In the dark on an airplane, I heard a click and it was accompanied by a quick flash of blue-white light. What followed was far more startling, though: first, a softly chattery rasping sound, repeated twice, rapidly. Then, the realization that I was hearing film being wound. It really wasn’t all that long ago that I’d’ve seen and heard these things without even taking note of them. But the world has changed dramatically, and all the more so have we within it.
It’s been a long time now since any flash of blinding light from an unseen source or any sound, however soft, of indeterminate mechanical movement has become the instant focus of suspicious thought.
Longer still, I realize, since I’ve been in the presence of anyone using a disposable film camera. That, of course, is what it was. It’s remarkable enough to have one appear like that and be struck by how long it’s been since I started expecting to only be around people taking photos that never need developing, shooting them with no sound, or with a distinctly artificial click, with their phones and digital tablets and pens and eyeglasses. Weirder still to realize how few years ago it was in reality that those disposable film cameras were on the cutting edge.That is precisely, though, the way of the world. New ideas, inventions and technologies arise and supplant the ones we knew. The pace is ever more relentless and extreme. We fear the new in the instant of its inception, and seemingly minutes later, have forgotten even the existence of the old. One day’s science fiction is the ancient history of the next.

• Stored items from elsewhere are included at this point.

vdW-DF-cx run on AgAuCl2 [Pccm] finished: decomposition energy ΔEd (compound minus competing phases) = 37 meV per atom
r2SCAN+D4 run on NbS2BrCl [Cm] finished: cell volume per atom = 22.5 A^3/atom
r2SCAN run on BIr3Th [Pm-3m] finished: density = 17.20 g/cc, decomposition energy ΔEd (compound minus competing phases) = 92 meV per atom, cohesive energy of the solid = 7.39 eV/atom, D(EF) = 0.06 per eV per atom
r2SCAN with spin-orbit coupling run on Na4PbSb2 [R-3m] finished: E_inv (r2SCAN, negative for inverted bands) = 0.52 eV
r2SCAN+rVV10 run on KCuHfS3 [Cmcm] finished: E_form = -1.49 eV/atom
r2SCAN run on GeIr3Mg2 [P4/mmm] finished: magnetic moment = 0.00 Bohr magnetons per atom
HSE06 run on kyawthuite (BiO4Sb) [C2/c] finished: magnetic moment = 0.00 Bohr magnetons per atom
r2SCAN run on NaZnP [P63/mmc] finished: magnetic moment = 0.00 Bohr magnetons per atom
r2SCAN+rVV10 run on Be2La [P6/mmm] finished: E_form = 0.23 eV/atom
r2SCAN+rVV10 run on Br6Cs2GePb [P2_1/m] finished: orientation-averaged dn/dp = 83.69 10⁻³ per GPa, largest stress-optical coefficient = 17.49 per TPa, max. AOFM for longitudinal acoustic waves = 203.6 10⁻¹⁵ s³/kg, maximum n⁷p²/(ρv) for Brillouin scattering = 1228.5 10⁻⁹ m² s/kg
PBEsol run on InIr2Sc [Fm-3m] finished: cell volume per atom = 16.2 A^3/atom
anisotropic Eliashberg theory in r2SCAN run on rock salt PZr finished: anisotropic Eliashberg Tc (r2SCAN) = 6.6 K
r2SCAN+rVV10, averaged at 300 K run on As4Ba2Cd3Mn [P2_1/m] finished: ⟨mh*⟩ = 0.50 m0
a learned potential, on a structure that the potential relaxed and DFT didn't run on KTi2CS2 [P-3m1] finished: mean atomic volume of the structure optimised with a machine-learned potential and not with DFT = 15.76 A^3/atom, MLIP formation energy (MLIP-relaxed structure, no DFT relaxation) = -1.255 eV/atom, ΔE_MLIP vs. competing phases (MLIP-relaxed, not DFT-relaxed) = 130 meV per atom
HSE06 run on hexagonal LiSbZn finished: calculated bandgap energy = 1.04 eV
HSE06 run on S2Sb [C2/m] finished: calculated direct band gap = 2.04 eV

[LDA] Sb2SSeTe, Ge substituting for Sb (site 4 of 6) in a sheet, 1 in 18 (remark: doubtful: the cells may differ in a second way, such as a distortion that only some of them made, so their differences needn't come from the stated change): workfunction = 5.55 eV
[HSE06] PdCuAsO(100) surface (space group P4/nmm), 7.8 Å thin film: workfunction = 5.07 eV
Computed values

At the r2SCAN level, La4Se3O4 (Amm2) (-1.6% biaxial strain in the (010) plane) (remark: doubtful: the k-mesh, or the interpolation on it, may be too coarse) shows a ⟨ε$_{∞}$⟩ of 8.327.
At the r²SCAN+D3(BJ)-ATM level, Sc3CuO6 (P-1) (remark: doubtful) shows a ⟨ε$_{∞}$⟩ of 6.072 and a zero-frequency electronic refractive index (directional average) of 2.464.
Computed values

Compound	Space group	Case	Functional	Computed VBM–CBM gap [eV]	measured
La$_{4}$N$_{2}$S$_{3}$	C2/c, No. 15	-	optB88-vdW	1.6	-
AsAuSn	P3m1, No. 156	-	HSE12s	0.0	-
ordered Mg$_{0.5}$Zn$_{0.5}$O	P$\bar{6}$m2, No. 187	uniaxial [1$\bar{1}$00] strain of +2.4%	CAM-B3LYP	6.0	Mg0.5Zn0.5O (alloy): band gap = 4.5 eV (film, metastable solid solution)
AlAs$_{5}$Ga$_{2}$Tl$_{2}$	R3m, No. 160	in the unit cell of Tl$_{2}$Ga$_{2}$AlSb$_{5}$	HSEsol	0.0	-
DFT results

| compound | symmetry | theory | ΔEf [eV per atom] |
|---|---|---|---|
| Ba2TiPbO6 | P4/mmm | SCAN | -2.69 |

DFT results

Compound, Space group, Case, Theory, Surface energy [J/m²]
LaPdAg2, I4/mmm, (105) surface, r2SCAN, 0.81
formula & symmetry & case & theory & remark & result & experimental value \\
\hline
θ-aluminum(III) oxide & C2/m, No. 12 & - & PBEsol+D3 & - & calculated band gap 4.7 eV & band gap = 7.4 eV (θ) \\
Mg$_2$Cd$_2$HgS$_5$ & Cm, No. 8 & - & MACE-MPA-0 (machine-learned potential) & - & lowest zone-center optical phonon frequency (negative if imaginary) 31.41 cm-1 & - \\
Pd5Au2Cu & I4/mmm & neutral Cu-on-Au antisite, 32-atom cell & SOGGA & - & mean density of states in a window of roughly ±0.4 eV centred on E$_F$ 1.122 states/eV per atom & - \\
SrCaCu$_2$O$_4$ & I4/mmm, No. 139 & - & PBEsol & - & volume per atom 12 Å³ per atom & - \\
Au$_3$Cu$_2$In(010) surface & Cmmm, No. 65 & slab thickness = 19.4 Å & HSE06 & - & calculated band gap 0.0 eV & - \\
LaCoN$_3$ & C2/m, No. 12 & - & HSE06 & - & calculated band gap 1.4 eV & - \\
TiVO4 & Imm2 & (010) surface, 9.4 Å film & PBEsol & - & average nearest-neighbour interatomic distance 1.832 Å; film thickness (nucleus to nucleus) 8.255 Å; smallest interatomic separation 1.712 Å & - \\
TaNb$_{14}$Sb & P4/mmm, No. 123 & neutral v$_{Nb}$ (site 5 of 5), 32-atom host supercell & r²SCAN & doubtful: the result may have an error that comes from the set-up or the analysis & mean outward NN displacement Δr around the defect -0.027 Å & - \\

According to LAK, InPdCa2 (space group P4/mmm) (remark: doubtful: it includes the strain energy of another functional's geometry) has a formation energy of -0.56 eV per atom.
At the PET-OMAD-S (machine-learned potential) level, rock-salt MgSe (space group Fm-3m) (+2.4% uniaxial strain along [001]) shows a V/N of 20.5 Å³/atom.
At the PBEsol level, PtTiSi (space group P63mc) shows a ρ(300 K) of 49.5 μΩ cm.
At the r2SCAN level, ZnHg2Cd2Se5 (space group R3m) (remark: without LO-TO splitting) shows a maximum zone-center phonon frequency (no LO-TO splitting) of 219 cm-1.
At the HSE06 level, BiZnBaH (space group P3m1) shows a ρ_calc of 6.921 g cm⁻³, a mean nearest-neighbour distance of 2.234 angstrom, an a of 4.656 angstrom, a c lattice constant of 5.273 angstrom and a first-shell ⟨d⟩ at the Zn site of 1.718 angstrom.
According to HSE06, PbCd5Te3S3 (space group P1) has a calculated energy gap of 1.95 eV.
At the HSE06 level, Ga4V2Zn (space group I4/mmm) shows a lowest zone-center optical phonon frequency (negative if imaginary) of -39.05 cm-1.
According to LAK, ScInN2 (space group C2/m) (remark: doubtful: it includes the strain energy of another functional's geometry) has a formation energy of -0.99 eV per atom.
According to PET-OMat-S (machine-learned potential), TiVGe (space group P4/nmm) has a lowest zone-center optical phonon frequency (negative if imaginary) of 117.7 cm-1.
At the PBEsol level, GaAl3Nb4Zr4 (space group Amm2) shows a formation energy of -0.33 eV per atom.
According to PBEsol, SbTeSe4 (space group P2/m) (remark: doubtful: the cell and its end members may not have kept one structure) has a mixing energy relative to SbTe5 and SbSe5 in the P2/m structure of -43.77 meV/atom.
At the GW (G₀W₀@PBE) level, Cs2ZnSiTe4 (space group I-42m) shows a calculated E_g^dir of 2.718 eV.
According to r2SCAN, ordered Ba0.5Sr0.5NbO3 (#123) has a volume of 13.5 Å3/atom.
According to r2SCAN, with HSE06's ε∞, Ca5V3O13 (P63/m) has a low-frequency dielectric constant of 10.1.
At the HSE06 level, In5P3S3 (#25) shows a smallest vertical energy difference, up to 5 eV, between the electron band and the next band near the conduction band edge in HSE06 of 1.10 eV.
According to r2SCAN, InCu2Sc2 (#127) has a magnetic moment of 0.00 Bohr magnetons per atom.
According to HSE06 with spin-orbit coupling where it matters, over all directions, Zn5K2As4 (#63) has an electron band mass of 0.18 m₀.
At the a learned potential, at 300 K with vibrations, on a structure that the potential relaxed and DFT didn't level, AlCu2S3 (#9) shows a volume at 300 K from a machine-learned potential including vibrational effects of 18.24 Å3/atom.
At the r2SCAN level, the (100) surface of Ba2As2O7 (P-1) shows an E_surf of 0.46 J/m².
According to r2SCAN, Pd7Mo (#12) has a volume of 14.8 Å3/atom.
According to HSE06, HgAg2SiSe4 (#121) has a maximum phonon frequency ω_max at Γ (HSE06, no NAC) of 416 cm⁻¹, an IR intensity of the strongest mode (HSE06) of 927 km/mol per formula unit, a volume-normalized sum of all IR mode intensities calculated with HSE06 of 8.04 km/mol per Å³, a HSE06-calculated ratio of the strongest infrared line's strength to the summed strength of all lines of 55 % and a ν (strongest IR line, HSE06) of 384 cm⁻¹.
According to r2SCAN+rVV10, Pt3Ba8P (#166) has a bulk modulus K of 16 GPa.
At the r2SCAN level, MnHoGe (#62) shows a hyperbolic bandwidth of 0.00 eV, a chroma C* of 3, a lightness L* of 72, an a* (CIE 1976 L*a*b*) of -2, a CIE 1976 colour parameter b* of -3 and a lowest plasma energy ħω_p over all polarisations of 1.82 eV.
According to r2SCAN+U, double perovskite In2MnNiO6 has a highest magnetic moment on any atom of 2.74 μ_B, a μ_0M_s of 0.56 T and an energetic preference for ferromagnetism over the lowest-lying alternative ordering of 9 meV per magnetic atom. Measurements on In2MnNiO6 (P21/c) find an ordered moment of 3 μB (for Mn, 1.5 K, neutron powder diffraction).
According to r2SCAN, with HSE06's ε∞, Ta2AlO6 (#136) has a low-frequency dielectric constant of 25.3.
At the r2SCAN level, Zn2NI (#62) shows an E_f of -0.34 eV/atom.
At the the Bethe-Salpeter equation for an X-ray absorption spectrum (on r2SCAN's bands) level, CuC2NH5I (#2) shows a BSE absorption cross-section at the first N K-edge peak of 1.63 Mb.
At the r2SCAN level, anhydrite (CaSO4) (Cmcm) shows a volume of 12.7 Å3/atom. When CaSO4 (Cmcm) is measured, the volume is 12.73 Å³/atom (diffraction).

Simulation summary

crystal, space group, system, method, remark, hole effective mass (harmonic mean over directions) [mₑ]
Zn3TeO6, R3, -, PBEsol, doubtful, 1.870
PbCdSi2O7, C2, -, PBEsol, -, 1.554
In2SeS, P-6m2, -1.5% uniaxial strain along [11-20], GLLB-SC, -, 0.282
Ga3Se2S, Cm, -, PBEsol+D3(BJ), -, 0.251
tetragonal ZrO2, -, +2% uniaxial strain along [110], PBEsol, doubtful, 1.394
AlGaIn2As3P, Cm, "+2.4% biaxial strain in the (001) plane, other dimensions held", PBEsol, doubtful: the gap is so narrow that the bands may be inverted, 0.060
AlGa2In2N5, C222, -, PBE, doubtful, 0.275
Y6ScInN8, P2/m, "+1% biaxial strain in the (001) plane, other dimensions held", PBE+rVV10L, -, 0.425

Crystal & Space group & Functional & Remark & Result \\
\hline
MnPd₆Sb & P4/mmm, no. 123 & r²SCAN & the magnetic order is undecided & net magnetic moment μ 0.00 Bohr magnetons per atom \\
Cu7Al & Fm-3m & r²SCAN & - & shear modulus G 56 GPa; elastic modulus (E) 150 GPa \\
rhombohedral lanthanum aluminate & - & r²SCAN & without LO-TO splitting & ω_max(Γ) 767 cm-1 \\
A15 Nb₃Si & Pm-3n, no. 223 & r²SCAN & - & ΔEf -0.41 eV atom⁻¹ \\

According to r2SCAN meta-GGA, orthorhombic MnCo3 (110) in Pmmm (d_slab = 6.1 Å) has a work function Φ of 4.7 eV. According to optB88-vdW, a neutral interstitial O atom (O_i) in hexagonal TiMoTe4 in P-6m2 (24-atom simulation cell) has a DOS near EF (about ±0.4 eV) of 0.495 states/eV per atom. According to DFT (PBEsol), Cd substituting for Zn in ZnN2H4Se in P21 (1 in 4) has a calculated maximum gap around the Fermi energy of 2.217 eV and a calculated energy gap between occupied and unoccupied states of 2.217 eV. At the DFT (PBE) level, chalcopyrite copper indium selenide (110) in I-42d (d_slab = 8.2 Å) shows an E_vac − E_VBM of 4.8 eV. Experiment gives CuInSe2 (I-42d) an ionisation energy of 5.65 eV (single crystal, (011) face, photoelectron spectroscopy). At the r²SCAN+rVV10 level, a neutral Cu vacancy (V_Cu) in cubic Cu3N (cuprous nitride) in Pm-3m (32-atom host supercell, N-rich regime) (remark: doubtful: it includes the strain energy of another functional's geometry) shows a formation energy E_f of 0.9 eV. At the DFT (PBE) level, orthorhombic WZr2MoSe8 in Pmm2 (remark: doubtful: it includes the strain energy of another functional's geometry) shows an enthalpy of mixing ΔH_mix from the Pmm2 end members WMo3Se8 and WZr3Se8 of 48.47 meV/atom. At the DFT (PBE) level, the (001) surface of NiAl in P213 (6.9 Å film) shows a DOS near EF (about ±0.2 eV) of 0.500 states/eV per atom. According to DFT (PBE), the neutral F self-interstitial (F_i) in trigonal K2TiF6 (potassium hexafluorotitanate(IV)) in P-3 (27-atom cell, μi = μi(pure element)) has a formation energy E_f of 0.9 eV.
Calculated properties

We ran r2SCAN+rVV10 on Br4 Mg1 Rb2 [I4/mmm] and found that its magnetic moment per atom is 0.0 Bohr magnetons per atom.
When β-silver orthovanadate is calculated with r2SCAN+rVV10, the magnetic moment per atom is 0.0 Bohr magnetons per atom.
When Ge24 Sb1 Sc4 V23 [C2] is calculated with DFT (r2SCAN), the magnetic moment per atom is 0.0 Bohr magnetons per atom.
We ran r2SCAN+rVV10 on Bi8 Te9 [R-3m] and found that its magnetic moment per atom is 0.0 Bohr magnetons per atom.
- Ra3B2Se6 in R-3c, No. 167: r2SCAN+rVV10 magnetization M 0.00 μB per atom
- MgP4 in P21/c: r2SCAN magnetization M 0.00 μB per atom
- NaLiSi2C4 in P3m1: r2SCAN+rVV10 magnetization M 0.00 μB per atom
- Na4ZnPCl3 in P63/mmc, No. 194: r2SCAN+rVV10 magnetization M 0.00 μB per atom
- Ca3Ti2O7 in Cmc21, No. 36: r2SCAN+rVV10 magnetization M 0.00 μB per atom
- ordered Rb0.5K0.5I in Fm-3m, No. 225: r2SCAN+rVV10 magnetization M 0.00 μB per atom
- SrMgCd2 in Fm-3m, No. 225: r2SCAN magnetization M 0.00 μB per atom
- Na3SbSe3 in P213: r2SCAN magnetization M 0.00 μB per atom
- TlPbLaCl6 in P-6, No. 174: r2SCAN+rVV10 magnetization M 0.00 μB per atom
- ZrTc2 in Fd-3m, No. 227: PBEsol magnetization M 0.00 μB per atom
- Li2BaCu in P-6m2, No. 187: r2SCAN magnetization M 0.03 μB per atom
- Cs3Mn2GeCl9 in P63/mmc, No. 194: r2SCAN+rVV10 magnetization M 0.00 μB per atom
- Hg2SnSe4 in I-4, No. 82: r2SCAN+rVV10 magnetization M 0.00 μB per atom
- CuZn2GaS4 in P-42m, No. 111: r2SCAN magnetization M 0.00 μB per atom
- BaAg2Sb2 in P4/nmm, No. 129: r2SCAN magnetization M 0.00 μB per atom
- Na2GeBr4 in Fmm2: r2SCAN+rVV10 magnetization M 0.00 μB per atom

Al substituting for Si in MgScAu2Si2 (space group Amm2) (1 in 8) was studied in hybrid DFT (HSE06), where its density of states N(E) averaged over approximately E$_{F}$ ± 0.4 eV equals 0.284 states/eV per atom.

Simulation summary

DFT-r2SCAN predicts that orthorhombic Pt$_{7}$Mn$_{5}$ (space group No. 47) has a shear modulus of 81 GPa and an elastic modulus of 211 GPa. DFT-r2SCAN gives Pb2MnO4 (space group P42/mbc) a net spin moment of 0.00 μB/atom. r2SCAN+rVV10 predicts that the (30$\bar{1}$) surface plane of triclinic (C$_{2}$H$_{6}$)(CH$_{4}$)(HCl)$_{2}$(PBrF$_{2}$) (space group No. 1) has a surface energy γ of 0.07 J/m^2. r2SCAN+rVV10 gives tetragonal Mo$_{3}$Sb$_{5}$Te$_{2}$ (space group No. 139) a net spin moment of 0.00 μB/atom. r2SCAN+U, Reuss's bound at 300 K gives Pt2TiO6 (space group Pnnm) a Reuss-averaged bulk modulus at 300 K from r2SCAN with a Hubbard U correction of 224.3 GPa. DFT-r2SCAN gives monoclinic IrNiO$_{4}$ (space group No. 13) a density of 8.72 g cm⁻³, a cohesion energy of 4.75 eV/atom and a total density of states (TDOS) at E$_{F}$ of 0.272 per eV per atom. DFT-r2SCAN predicts that Ba16ScGa7Nb8O48 (space group Fm-3m) has a theoretical VBM–CBM gap of 3.62 eV. DFT-r2SCAN predicts that the hexagonal BiSn$_{2}$Rh$_{3}$(30$\bar{3}$1) surface (space group No. 191) (remark: perhaps lowered by a distortion) has a surface energy γ of 1.16 J/m^2. r2SCAN+U gives Mg15Ni14O32 (space group R32) an incompressibility of 170 GPa. r2SCAN+D4 gives Sc2HfC2 (space group P-3m1) a ΔH$_{f}$ of -0.81 eV/atom. DFT-r2SCAN predicts that the cubic Al$_{2}$RuNi(110) surface (space group No. 225) (nonmagnetic calculation) has a work function of 4.91 eV. DFT-r2SCAN gives the tetragonal WP(118) surface (space group No. 109) a surface energy γ of 2.04 J/m^2.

As always, I’m left in the wake of these little cataclysms wondering: what of today is soon to be obsolete? What strange marvels that are yet undreamed lie waiting in tomorrow’s dark? And where, in the midst of them, is the place I’ll occupy?I know that eventually I’ll lie forgotten in the jumbled janitor’s closet of history, as virtually all things and people once useful or known or loved eventually do. But like most animate beings, I do still harbor a whisper of hope that at least one person will remain for at least some little time after I’ve gone, still able and willing to remember me, if not as significant or laudable, at least as well loved during the short while that I lasted. With that, I think I can go off and return to dust happily.